Bread for the Journey, Saturday in the 2nd Week of Easter

From the Daily Lectionary for Saturday in the Second Week of Easter

John 16: 16-33
‘A little while, and you will no longer see me, and again a little while, and you will see me.’ Then some of his disciples said to one another, ‘What does he mean by saying to us, “A little while, and you will no longer see me, and again a little while, and you will see me”; and “Because I am going to the Father”?’ They said, ‘What does he mean by this “a little while”? We do not know what he is talking about.’ Jesus knew that they wanted to ask him, so he said to them, ‘Are you discussing among yourselves what I meant when I said, “A little while, and you will no longer see me, and again a little while, and you will see me”? Very truly, I tell you, you will weep and mourn, but the world will rejoice; you will have pain, but your pain will turn into joy. When a woman is in labor, she has pain, because her hour has come. But when her child is born, she no longer remembers the anguish because of the joy of having brought a human being into the world. So you have pain now; but I will see you again, and your hearts will rejoice, and no one will take your joy from you. On that day you will ask nothing of me. Very truly, I tell you, if you ask anything of the Father in my name, he will give it to you. Until now you have not asked for anything in my name. Ask and you will receive, so that your joy may be complete.

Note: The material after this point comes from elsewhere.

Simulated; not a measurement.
{"formula": "TiO2", "space_group": "I4_1/amd", "property": "a dopant's or impurity's charge states, levels and formation energy", "of": {"defect": "Cu on Ti's site"}, "series": ["Guests on Ti's site in TiO2 (I4_1/amd)", "Cu on Ti's site in different crystals"], "results": {"r²SCAN": {"method": {"name": "r²SCAN supercell at one k-point, searched from several starting structures in PBEsol, corrected for its size, and set against HSE06's band edges", "program": "VASP 6.6.1 for the supercells and the alignment of the band edges, and our DFT code for the host's permittivities, gap in HSE06 and competing phases, with our own scripts for the search, the relaxations and the size correction", "known_error": "As it's run here, against 45 measured levels of 3d metals on a site (19 in Si or Ge), this method was 0.21 eV off on average, or 17% of the gap (101% at worst), and mostly too high, where guessing mid-gap is 24% off. Any that it didn't find in the gap (8) count as at its edge. That missed our pass mark, since it often mistook the change from one guest to another. As it's run here, 30 levels of 3d metals were 0.19 eV from measured ones on average, or 22% of their mean depth, and mostly too high. Any that it didn't find in the gap (1) count as at its edge. The tests of the method as it's run here weren't blind: the calculation, and our rules for which values count, were refined after results on those cases had been seen, though nothing was fitted to them. With earlier builds and no larger supercell, a blind test passed our mark on 28 levels of Ti to Cu, nearly all in tetrahedral semiconductors, whose depths were 0.18 eV from measured ones on average (21% of the mean depth), though both in gaps of over 3.5 eV were 0.8 eV too high. Formation energies were checked only for 8 interstitial 3d metals in Si, and were 0.43 eV (16%) from measured ones on average, and mostly too low.", "formation_energies": "They are VASP's, all lowered by 0.01 eV, which is our DFT code's difference from it on single points at a charge of −1, each with its own elements. That is because VASP's PAW files here are lighter. At a charge of +2 the shifted energy still lies about 0.24 eV above our DFT code's."}, "values": {"host_band_gap_in_HSE06_eV": 3.63, "stable_charges": null, "transition_levels": [{"charges": "+3/+2", "above_valence_band_eV": 0.56, "below_conduction_band_eV": 3.08}, {"charges": "+2/+1", "above_valence_band_eV": null, "below_conduction_band_eV": null}, {"charges": "+1/-1", "above_valence_band_eV": null, "below_conduction_band_eV": null}, {"charges": "-1/-2", "above_valence_band_eV": 1.98, "below_conduction_band_eV": 1.65}, {"charges": "-2/-3", "above_valence_band_eV": 3.3, "below_conduction_band_eV": 0.33}], "formation_energy_with_fermi_level_at_valence_band_top_eV": {"+3": 0.45, "+2": 1.01, "+1": null, "0": 3.16, "-1": 3.98, "-2": 5.96, "-3": 9.26}, "formation_energy_with_fermi_level_in_mid_gap_eV": 2.16, "growth_for_these_energies": {"favours_the_defect": "most", "chemical_potentials_from_elements_at_0_K_eV": {"Cu": -0.47, "Ti": -7.8}, "in_equilibrium_with": 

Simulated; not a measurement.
{"material": "R-3m Sb(0001) on F-43m GaSb(111)A", "family": "metals on semiconductors and insulators", "design": {"substrate": "GaSb", "film": "Sb", "fit": 1}, "method": "One abrupt interface between two stoichiometric slabs in vacuum, at 0 K, with the film strained to the substrate. Indices are on the axes of each space group's standard setting. Each crystal was relaxed beforehand in r²SCAN+rVV10 in VASP. The learned potential PET-MAD ranked its faces and endings, and with D3 chose the arrangement, and but for magnetic metals and some other magnets set the film's thinning and inner displacements and each slab's far face, which DFT holds as they are. r²SCAN+rVV10 in our DFT code (PAW, 480 eV, dipole correction) relaxed up to 6 Å on each side of the interface, and the same atoms of each slab alone, for up to three pairs of endings. The values are those of the pair with the highest work of separation less the cost of its two cuts, which is the potential's less what the bare slabs gain in DFT. Band edges are those of the unstrained bulk crystals in HSE06, plus any spin–orbit shift from r²SCAN in VASP, lined up by the atoms' potentials in each slab's middle, and followed to the interface along any field there.", "check_against_measurements": {"summary": "The barriers were compared with published measurements on 249 pairs, whatever face was measured and with a pair's two barriers related by its measured gap, and were 0.45 eV off for electrons and 0.53 for holes (root mean square), with the largest misses on wide gaps. Their differences between two substrates under one metal beat predicting none, though for electrons only narrowly without the gaps of over 5 eV, but those between two metals on one substrate didn't: they were 0.44 eV off against 0.38, though 70% of those measured at 0.2 eV or more had the right sign. The works were compared with those of 62 pairs, mostly from liquid drops on ceramics or glass and then raised by 28% (the median by which the solid metals' calculated surface energies exceed their liquids' measured surface tensions), and were 0.76 J/m² too high on average, most of all on nitrides, SiC and diamond, and their differences were worse than predicting none (1.04 against 0.54 J/m²). The dipole is unchecked. Where two metals' barriers were calculated to differ by 0.65 eV or more, the measured difference was typically a third of that, so a ranking of metals is the calculation's, and may not hold in real contacts. The 25 electron barriers that were calculated at 0.6 eV or less, with 1.5 eV or more for holes, were 0.5 eV too low on average. About a fifth of the library was added after this comparison: most of its magnets, ordered alloys and semimetals, every crystal of over 24 atoms, and those with Pr, Nd or a noble gas. Eleven electron barriers with those metals, seven of them Cr's, were then 0.77 eV off, or 0.43 without Cr on BN, which was 2.2 eV too low. Three more were stopped unfinished.", "properties": {"electron barrier": {"bar": "missed, with an error in a change of substrate of 0.63 eV, against a bar of 0.40 and 1.31 for predicting no change", "least_change_taken_as_resolved": "0.65 eV"}, "hole barrier": {"bar": "missed, with an error in a change of substrate of 0.80 eV, against a bar of 0.40 and 1.71 for predicting no change", "least_change_taken_as_resolved": "0.8 eV"}}, "failed": {"a barrier's change between two metals on one substrate": "an error of 0.44 eV, against a bar of 0.40 and 0.38 for predicting no change", "work of separation": "an error in a change of 1.04 J/m², against a bar of 0.45 and 0.54 for predicting no change"}}, "known_limit": "Against measurements of liquid metals on crystals with a gap, this method's works of separation did worse than predicting no change. They are those of ideal, clean faces, and can be many times the measured ones, above all on diamond, SiC and nitrides. Our DFT code often warns that a k-mesh, which is shifted off Γ, lacks the crystal's symmetry. For 107 bulk crystals with that warning, the HSE06 gaps were within 0.1 eV of VASP's. Its effect on the slabs is untested.", "warnings": ["Nothing tests how far the two crystals would react in time, or whether this interface could be grown. Other faces, endings or oxygen contents can give very different values."], "caution": "Some of these results are doubtful; see the notes after them.", "substrate": {"formula": "GaSb", "space_group": "F-43m", "lattice_lengths_A": [6.11, 6.11, 6.11], "face": "(111)A", "cells_in_the_ending": 4, "outer_planes_before_relaxing": "Ga₃, Sb₄ at 0.9 Å", "on_the_relaxed_bare_face": "each element's outermost atom lies at a depth of 0.0 Å for Ga and 0.0 Å for Sb", "hse06_gap_eV": 0.61, "r2scan_rvv10_gap_without_spin_orbit_coupling_eV": 0.49, "spin_orbit_coupling_included": true, "bare_ionisation_energy_eV": 4.17, "bare_electron_affinity_eV": 3.56}, "film": {"formula": "Sb", "space_group": "R-3m", "lattice_lengths_A": [4.33, 4.33, 11.337], "face": "(0001)", "cells_in_the_ending": 1, "outer_planes_before_relaxing": "Sb, Sb at 1.5 Å", "note": "The lattice lengths are the unstrained crystal's, and the bare levels the strained film's.", "bare_work_function_eV": 4.23}, "fit": "4 cells of Sb(0001) on 4 of GaSb(111)A, with [2-1-10] along [10-1], in 64.7 Å² and 88 atoms; the film is strained by −0.2% and −0.2% in the plane and +0.3% along its normal", "values": {"electron_barrier_eV": 0.66, "hole_barrier_eV": -0.04, "work_of_separation_J_per_m2": 0.61, "shortest_distance_across_A": 2.75, "interface_dipole_eV": 0.02}, "standard_errors": {"electron_barrier_eV": 0.2, "hole_barrier_eV": 0.2, "interface_dipole_eV": 0.2}, "definitions": {"electron_barrier_eV": "The substrate's conduction edge less the Fermi level.", "hole_barrier_eV": "The Fermi level less the substrate's valence edge.", "work_of_separation_J_per_m2": "The energy to part the interface into two relaxed slabs, with the film still strained.", "shortest_distance_across_A": "The shortest distance between an atom of the substrate and one of the film.", "interface_dipole_eV": "How far joining raises the film's levels against the substrate's, from where a common vacuum level puts them.", "standard_errors": "Rough allowances for tied endings, a field in a slab, charge in r²SCAN's bands or a semimetal's gap on the k-mesh. They aren't statistical, and leave out the method's own error."}, "search": ["the learned potential PET-MAD, with D3's dispersion, relaxed 32 placings of 2 pairs of endings, and has a work of separation of 0.73 J/m² for this one", "GaSb(111)A is made neutral by a partly filled outer plane, and ends, before relaxing and in 4 cells of its face, in Ga₃, Sb₄ at 0.9 Å", "Sb ends, before relaxing and in one cell of its face, in Sb, Sb at 1.5 Å"], "other_endings": ["in the same DFT with GaSb ending in Sb, Ga₄ at 2.6 Å, which ranks 0.19 J/m² behind: electron barrier 0.53 eV, hole barrier 0.09 eV, dipole −0.31 eV and work of separation 0.55 J/m², with a bare ionisation energy of 4.63 eV for GaSb and Sb–Sb nearest across (its joined cell's furthest atom, of Sb, moved 2.31 Å; less sure, for a rearranged joined cell and a rearranged bare slab)"], "bonding": "shortest distance across 2.75 Å (Sb–Ga, the film's atom first); contacts within 1.17 times their covalent radii and 0.7 Å of both atoms' shortest: Sb–Ga 4.6 per nm² at 2.75–2.76 Å", "structure": {"cell_A": [[8.64, 0.0, 0.0], [-4.32, 7.483, 0.0], [0.0, 0.0, 51.84]], "symbols": "Ga Sb Sb Sb Sb Ga Ga Ga Ga Sb Sb Sb Sb Ga Ga Ga Ga Sb Sb Sb Sb Ga Ga Ga Ga Sb Sb Sb Sb Ga Ga Ga Ga Sb Sb Sb Sb Ga Ga Ga Ga Sb Sb Sb Sb Ga Ga Ga Ga Sb Sb Sb Sb Ga Ga Ga Sb Sb Sb Sb Sb Sb Sb Sb Sb Sb Sb Sb Sb Sb Sb Sb Sb Sb Sb Sb Sb Sb Sb Sb Sb Sb Sb Sb Sb Sb Sb Sb", "substrate_atoms": 56, "positions_from_the_learned_potential_A": [[6.5, 1.23, 6.66], [2.17, 6.34, 8.05], [4.43, 2.43, 8.04], [-2.15, 6.23, 7.78], [-0.08, 2.44, 8.05], [-4.19, 7.41, 8.97], [-2.15, 3.88, 8.97], [-0.11, 7.41, 8.97], [2.17, 3.74, 8.62], [-4.31, 7.48, 11.61], [-2.16, 3.75, 11.61], [-0.01, 7.48, 11.6], [2.16, 3.74, 11.43], [2.16, 1.25, 12.44], [-0.0, 4.99, 12.44], [6.48, 1.25, 12.44], [4.32, 4.99, 12.44], [2.16, 1.25, 15.09], [-0.0, 4.99, 15.09], [6.48, 1.25, 15.09], [4.32, 4.99, 15.09], [4.32, 2.49, 15.97], [2.16, 6.24, 15.97], [0.0, 2.49, 15.97], [-2.16, 6.24, 15.97], [4.32, 2.49, 18.61], [2.16, 6.24, 18.61], [0.0, 2.49, 18.61], [-2.16, 6.24, 18.61], [-2.16, 3.74, 19.5], [-0.0, 0.0, 19.5], [2.16, 3.74, 19.5], [4.32, 0.0, 19.5], [-2.16, 3.74, 22.14], [-0.0, 0.0, 22.14], [2.16, 3.74, 22.14], [4.32, 0.0, 22.14], [-0.0, 4.99, 23.02], [2.16, 1.25, 23.02], [4.32, 4.99, 23.02], [6.48, 1.25, 23.02], [-0.01, 4.99, 25.69], [2.15, 1.24, 25.65], [4.31, 5.0, 25.65], [6.48, 1.24, 25.65], [2.16, 6.24, 26.58], [4.31, 2.5, 26.49], [-2.18, 6.25, 26.58], [-0.01, 2.49, 26.58], [2.39, 6.38, 29.23], [4.31, 2.49, 29.13], [-2.43, 6.38, 29.22], [-0.01, 2.21, 29.22], [-2.05, 3.81, 29.63], [-0.02, 7.34, 29.63], [2.02, 3.81, 29.63], [6.46, 1.25, 45.18], [8.62, 0.0, 43.67], [-0.02, 2.5, 41.35], [2.14, 1.25, 39.85], [4.3, 7.48, 37.58], [-0.01, 2.49, 36.09], [6.55, 1.2, 33.73], [4.3, 7.48, 31.97], [-0.02, 4.99, 45.18], [2.14, 3.74, 43.67], [2.14, 6.24, 41.35], [4.3, 4.99, 39.85], [2.14, 3.74, 37.58], [2.15, 6.24, 36.09], [-0.01, 4.99, 33.8], [2.16, 3.73, 32.37], [2.14, 1.25, 45.18], [4.3, 0.0, 43.67], [4.3, 2.5, 41.35], [6.46, 1.25, 39.85], [-0.02, 7.48, 37.58], [4.3, 2.49, 36.06], [2.06, 1.19, 33.73], [4.3, 0.01, 32.37], [4.3, 4.99, 45.18], [6.46, 3.74, 43.67], [-2.18, 6.24, 41.35], [-0.02, 4.99, 39.85], [6.46, 3.74, 37.58], [-2.18, 6.24, 36.09], [4.31, 5.09, 33.73], [6.46, 3.74, 32.37]], "relaxed_positions_A": [[6.5, 1.23, 6.66], [2.17, 6.34, 8.05], [4.43, 2.43, 8.04], [-2.15, 6.23, 7.78], [-0.08, 2.44, 8.05], [-4.19, 7.41, 8.97], [-2.15, 3.88, 8.97], [-0.11, 7.41, 8.97], [2.17, 3.74, 8.62], [-4.31, 7.48, 11.61], [-2.16, 3.75, 11.61], [-0.01, 7.48, 11.6], [2.16, 3.74, 11.43], [2.16, 1.25, 12.44], [0.0, 4.99, 12.44], [6.48, 1.25, 12.44], [4.32, 4.99, 12.44], [2.16, 1.25, 15.09], [0.0, 4.99, 15.09], [6.48, 1.25, 15.09], [4.32, 4.99, 15.09], [4.32, 2.49, 15.97], [2.16, 6.24, 15.97], [0.0, 2.49, 15.97], [-2.16, 6.24, 15.97], [4.32, 2.49, 18.61], [2.16, 6.24, 18.61], [0.0, 2.49, 18.61], [-2.16, 6.24, 18.61], [-2.16, 3.74, 19.5], [0.0, 0.0, 19.5], [2.16, 3.74, 19.5], [4.32, 0.0, 19.5], [-2.16, 3.74, 22.14], [0.0, 0.0, 22.14], [2.16, 3.74, 22.14], [4.32, 0.0, 22.14], [0.0, 4.99, 23.02], [2.16, 1.25, 23.02], [4.32, 4.99, 23.02], [6.48, 1.25, 23.02], [-0.01, 4.99, 25.71], [2.15, 1.25, 25.66], [4.31, 5.0, 25.66], [6.49, 1.24, 25.66], [2.17, 6.24, 26.58], [4.32, 2.49, 26.5], [-2.19, 6.25, 26.58], [-0.0, 2.48, 26.58], [2.41, 6.36, 29.25], [4.33, 2.48, 29.16], [-2.46, 6.41, 29.24], [0.01, 2.21, 29.25], [-2.04, 3.83, 29.62], [-0.02, 7.32, 29.62], [2.05, 3.8, 29.64], [6.43, 1.27, 45.15], [8.59, 0.03, 43.64], [-0.05, 2.52, 41.32], [2.11, 1.27, 39.82], [4.27, 7.5, 37.55], [-0.03, 2.51, 36.05], [6.55, 1.2, 33.73], [4.28, 7.5, 31.87], [-0.05, 5.01, 45.15], [2.11, 3.77, 43.64], [2.11, 6.26, 41.32], [4.27, 5.01, 39.82], [2.11, 3.76, 37.55], [2.12, 6.24, 36.05], [-0.03, 5.0, 33.83], [2.16, 3.73, 32.39], [2.11, 1.27, 45.15], [4.27, 0.03, 43.64], [4.27, 2.52, 41.32], [6.43, 1.27, 39.82], [-0.05, 7.5, 37.55], [4.29, 2.51, 35.99], [2.02, 1.18, 33.72], [4.31, 0.02, 32.37], [4.27, 5.01, 45.15], [6.43, 3.77, 43.64], [-2.21, 6.26, 41.32], [-0.05, 5.01, 39.82], [6.43, 3.76, 37.55], [-2.2, 6.25, 36.05], [4.3, 5.13, 33.72], [6.45, 3.73, 32.37]], "largest_force_eV_per_A": 0.022}, "notes_on_the_results": {"warnings": ["Alone, the slab of GaSb carries a field, by which its bare levels were moved 0.13 eV.", "Alone, the slab of GaSb has states deep in its gap, as a face that isn't fully reconstructed does. Its bare levels, the dipole and the work may therefore be far from a real surface's, and so may the line-up where the crystals hardly bond.", "The Fermi level has reached r²SCAN's own valence band, whose carriers hold it back, so the barriers are less sure. The edges are read just behind the relaxed atoms.", "A negative barrier's size isn't reliable, since the edges were corrected after the charge had settled, and the k-mesh misses the band's extremum. It means that there is little or no barrier, and that the other is about the gap.", "Sb has few states at its Fermi level, which its faces, strain or doping can therefore move, and it's calculated without spin–orbit coupling."]}, "run_times": ["structure search with the learned potential PET-MAD and D3 (88 atoms): 196 s on 16 vCPUs (AMD EPYC).", "r²SCAN+rVV10 potentials and edges of a bulk crystal in our DFT code (2 atoms): 4 s on 16 vCPUs (AMD EPYC).", "HSE06 band edges of a bulk crystal in our DFT code (2 atoms): 8 s on 16 vCPUs (AMD EPYC).", "r²SCAN+rVV10 relaxation of a slab in our DFT code, 5 runs (32 to 88 atoms): 46 to 216 s each on 16 vCPUs (AMD EPYC, Intel Xeon).", "r²SCAN+rVV10 single point of a slab in our DFT code, 2 runs (88 atoms): 266 to 331 s each on 60 vCPUs (AMD EPYC, Intel Xeon).", "r²SCAN+rVV10 single point of a slab in our DFT code, 3 runs (32 to 56 atoms): 147 to 700 s each on 16 vCPUs (Intel Xeon)."]}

‘I have said these things to you in figures of speech. The hour is coming when I will no longer speak to you in figures, but will tell you plainly of the Father. On that day you will ask in my name. I do not say to you that I will ask the Father on your behalf; for the Father himself loves you, because you have loved me and have believed that I came from God. I came from the Father and have come into the world; again, I am leaving the world and am going to the Father.’

His disciples said, ‘Yes, now you are speaking plainly, not in any figure of speech! Now we know that you know all things, and do not need to have anyone question you; by this we believe that you came from God.’ Jesus answered them, ‘Do you now believe? The hour is coming, indeed it has come, when you will be scattered, each one to his home, and you will leave me alone. Yet I am not alone because the Father is with me. I have said this to you, so that in me you may have peace. In the world you face persecution. But take courage; I have conquered the world!’
 
 
 
We continue our reading in John’s Gospel, in the section referred to as the “farewell discourse.” Jesus is speaking to his disciples one last time before his death. So a little context here: Mark is the earliest of the Gospels, written around 70 C.E. But while written a generation removed from the time of Jesus’ life and ministry, Mark uses sayings that were probably in circulation much earlier than when the Gospel was written. The apocryphal Gospel of Thomas, discovered at Nag Hammadi in Egypt, is a collection of these sayings, and some scholars date its writing around 40 C.E., just after the time of Jesus’ ministry. Luke and Matthew use much of Mark’s material, so those three Gospels, called the ‘Synoptic Gospels,’ are very much the same. John’s Gospel is entirely different both in terms of its narrative genre, and its theology.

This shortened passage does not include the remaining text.